You really haven’t lived in NYC until you come home to find a drunk emptying his bladder all over your front door. A layer of piss fumes at your front door is the NYC version of a welcome mat. But Mah Boo Anderson Cooper doesn’t really see it that way, because bitchery took over his finger tips when he Tweeted his disgust at a drunk ho autographing his front door with piss. For the record, it wasn’t me marking my territory at Mah Boo’s fox hole. I have an alibi. I was too busy rubbing my nipples all over a subway stop somebody told me Rojo Caliente went to once. Here’s Mah Boo using 28 words to say “AH NEVAH!“
Just got home, found drunk guy peeing on my bldg front door. He asked for my pic. Instead I took his. Am tempted to tweet it out. Annoying!

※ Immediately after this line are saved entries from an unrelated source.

Learned estimates of DFT results:

ML-r²SCAN+rVV10 with HSE06 band edges run on Sb (0001)/LaOCl (001) (matlockite type) finished: electron barrier = 2.00 eV
ML-HSE06 run on La₂ScTiO₆(001) slab (P4₂/m), from the bulk band edges finished: ionization potential = 3.06 eV
ML-r2SCAN run on bcc niobium metal, dilute solid solution of tantalum finished: heat of solution from its element = -0.01 eV
ML-r2SCAN run on Nb₃VO₁₀ (P4̄), neutral oxygen vacancy, O-rich conditions finished: formation energy = 3.21 eV
ML-r²SCAN+rVV10 run on C₁₂H₁₃NO₃(101̄1) slab (P3̄) finished: ionization potential = 5.52 eV
ML-r²SCAN with HSE06 band edges run on Y2O2S (P-3m1), Co on O's site (remark: further charges may be stable) finished: transition level above valence band (0/-1) = 2.60 eV
ML-r2SCAN run on Mg2Co3Al (Cmmm) finished: bulk modulus = 97 GPa
ML-HSE06 run on SnBr4 (P21/c) finished: estimated band gap = 3.71 eV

| Compound | Symmetry | System | Theory | Remark | Result |
|---|---|---|---|---|---|
| PtCoO2(01-12) (R-3m) deposited on dysprosium oxide (110) (Ia-3) | - | - | ML-r2SCAN+rVV10 with HSE06 band edges | this method failed a lab check; 4f levels left out | electron Schottky barrier 3.03 eV |
| β-AlIn0.25Ga0.75O3/β-In0.25Ga1.75O3 grown on β-Al0.25Ga1.75O3(010) | - | - | an ML model of a dielectric-dependent hybrid with spin–orbit coupling | this method failed a lab check | conduction-band edge of β-In0.25Ga1.75O3 above that of β-AlIn0.25Ga0.75O3 -0.87 eV |
| Sr3Ti2Sn(BO3)6 | P-1, no. 2 | - | ML-DFT (r2SCAN) | - | clamped-ion permittivity ε∞ computed with the r2SCAN functional 3.43 |
| ZnCoO2 | P6_3/mmc, no. 194 | - | ML-hybrid DFT (HSE06) | - | estimated energy gap 2.39 eV |
| titanium(IV) oxide | P4_2/mnm, no. 136 | H at an interstitial site | ML-r2SCAN with HSE06 band edges | further charges may be stable | (1+/0) CTL above the VBM 3.24 eV |
| zinc fluoride (110) (P4_2/mnm)/strontium tungstate (001) (I4_1/a) junction | - | - | ML-r2SCAN+rVV10 with HSE06 band edges | - | valence-band edge of ZnF2 above that of SrWO4 -0.90 eV |
| MgSnP2O7 | P-1, no. 2 | neutral O vacancy, O-rich growth conditions | ML-DFT (r2SCAN) | - | defect formation energy 4.35 eV |
| amorphous Pr0.9Hf0.1O1.55 on GaN | - | - | ML-r2SCAN with hybrid band edges | a learned potential made the glass; this method failed a lab check; 4f levels left out | conduction-edge offset (Pr0.9Hf0.1O1.55 minus GaN) 1.51 eV |
| Ag2NO3F | Cm | Ag vacancy | ML-hybrid DFT (HSE06) | further charges may be stable | acceptor ionization energy (0/1-) 0.64 eV |
| Mg2ZrSn | P4/mmm, no. 123 | (2 1 1) slab | ML-r2SCAN+rVV10 | - | work function Φ 3.80 eV |
| Li3SiAsPIr | I4/mmm, no. 139 | - | ML-r2SCAN+rVV10, quasi-harmonic to first order | - | r²SCAN orientation-averaged coefficient of linear thermal expansion at 300 K 18.4 10⁻⁶/K |
| MnRh4Ga3 | R-3m | - | ML-DFT (r2SCAN) | - | formation energy from the elements -0.74 eV per atom |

a-SiO₂/RaO_x/a-HfO₂ (3.6×10¹⁴ Ra atoms/cm² in the interlayer) / ML-r2SCAN meta-GGA (remark: a learned potential made the glass; this method failed a lab check; the HfO2 is largely crystalline) / V_th shift -1.120 V
interface between InHf and amorphous Al₂O₃ / ML-r2SCAN meta-GGA (remark: a learned potential made the glass) / unrelaxed work of adhesion 1.05 J/m^2
LaScCdIn4Ag7 (C2/m) / ML-r2SCAN meta-GGA / predicted electronic band gap 0.00 eV
interface between crystalline Cd and amorphous Al₂O₃ / ML-r2SCAN meta-GGA (remark: a learned potential made the glass) / unrelaxed work of adhesion 0.43 J/m^2
orthorhombic Co₆Ge₃Sb (Amm2, #38), (100) surface / ML-RPBE / DFT-RPBE adsorption energy E_ads of S -1.30 eV
RbUO2(BrO3)3 (R-3c), Rb and U on each other's sites, charge: 0 / ML-r2SCAN meta-GGA / E_f (close antisite pair) 6.32 eV
monoclinic BiCsO (C2/m, #12) / ML-r2SCAN meta-GGA / high-frequency dielectric constant ε_∞ (r2SCAN) 5.26
orthorhombic AlZn₃Ba₃ (Cmcm, #63) / ML-r2SCAN meta-GGA / predicted electronic band gap 0.00 eV
trigonal In₂Mg₂O₅ (P3̄m1, #164), (101̄0) surface / ML-r2SCAN+rVV10 / ionization potential (IP) 6.01 eV
PdSi/H-terminated diamond(111) / ML-r2SCAN with HSE06 band edges (remark: this method failed a lab check) / n-type SBH 4.73 eV
double-layer YOBr / ML-r2SCAN+rVV10 (remark: this method failed a lab check) / reversible work of separation per unit interface area 0.242 J/m^2
1L-PdS₂ on a ZrSiTe electrode / ML-r2SCAN+rVV10 with HSE06 band edges (remark: this method failed a lab check) / n-type SBH 0.93 eV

Rb7Be4Sb2P3 [Immm, No. 71] was studied in ML-r2SCAN+rVV10, where its energy of formation equals -0.52 eV/atom.

Within ML-r2SCAN+U, the lanthanum indium copper oxide La15InCu16O48 [R3, No. 146] is found to have an energy of formation of -2.17 eV/atom.

Sr4Ca2NdAgHf8O24 [P1, No. 1] was studied in ML-r²SCAN, where its energy of formation equals -3.55 eV/atom.

C10H10Br2Cl6N2Cd [P2_1/c, No. 14] was studied in ML-r2SCAN+rVV10, where its energy of formation equals -0.29 eV/atom.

about 10 hours ago via Twitter for BlackBerry®
Hold up and hit me again. Mah Boo took a picture of the golden shower Lothario?! Cancel my plans of rubbing my butt cheeks on a restaurant door Prince Hot Ginge passed by during his NYC visit, because I know what I’m really doing tonight. But I have class, and I respect Mah Boo, so I’ll use a Little John when I serenade his front door with my remix of “Ain’t Gonna Pee Pee In My Bed Tonight (Because I’m Pee Peeing on Anderson Cooper’s Front Door Instead).”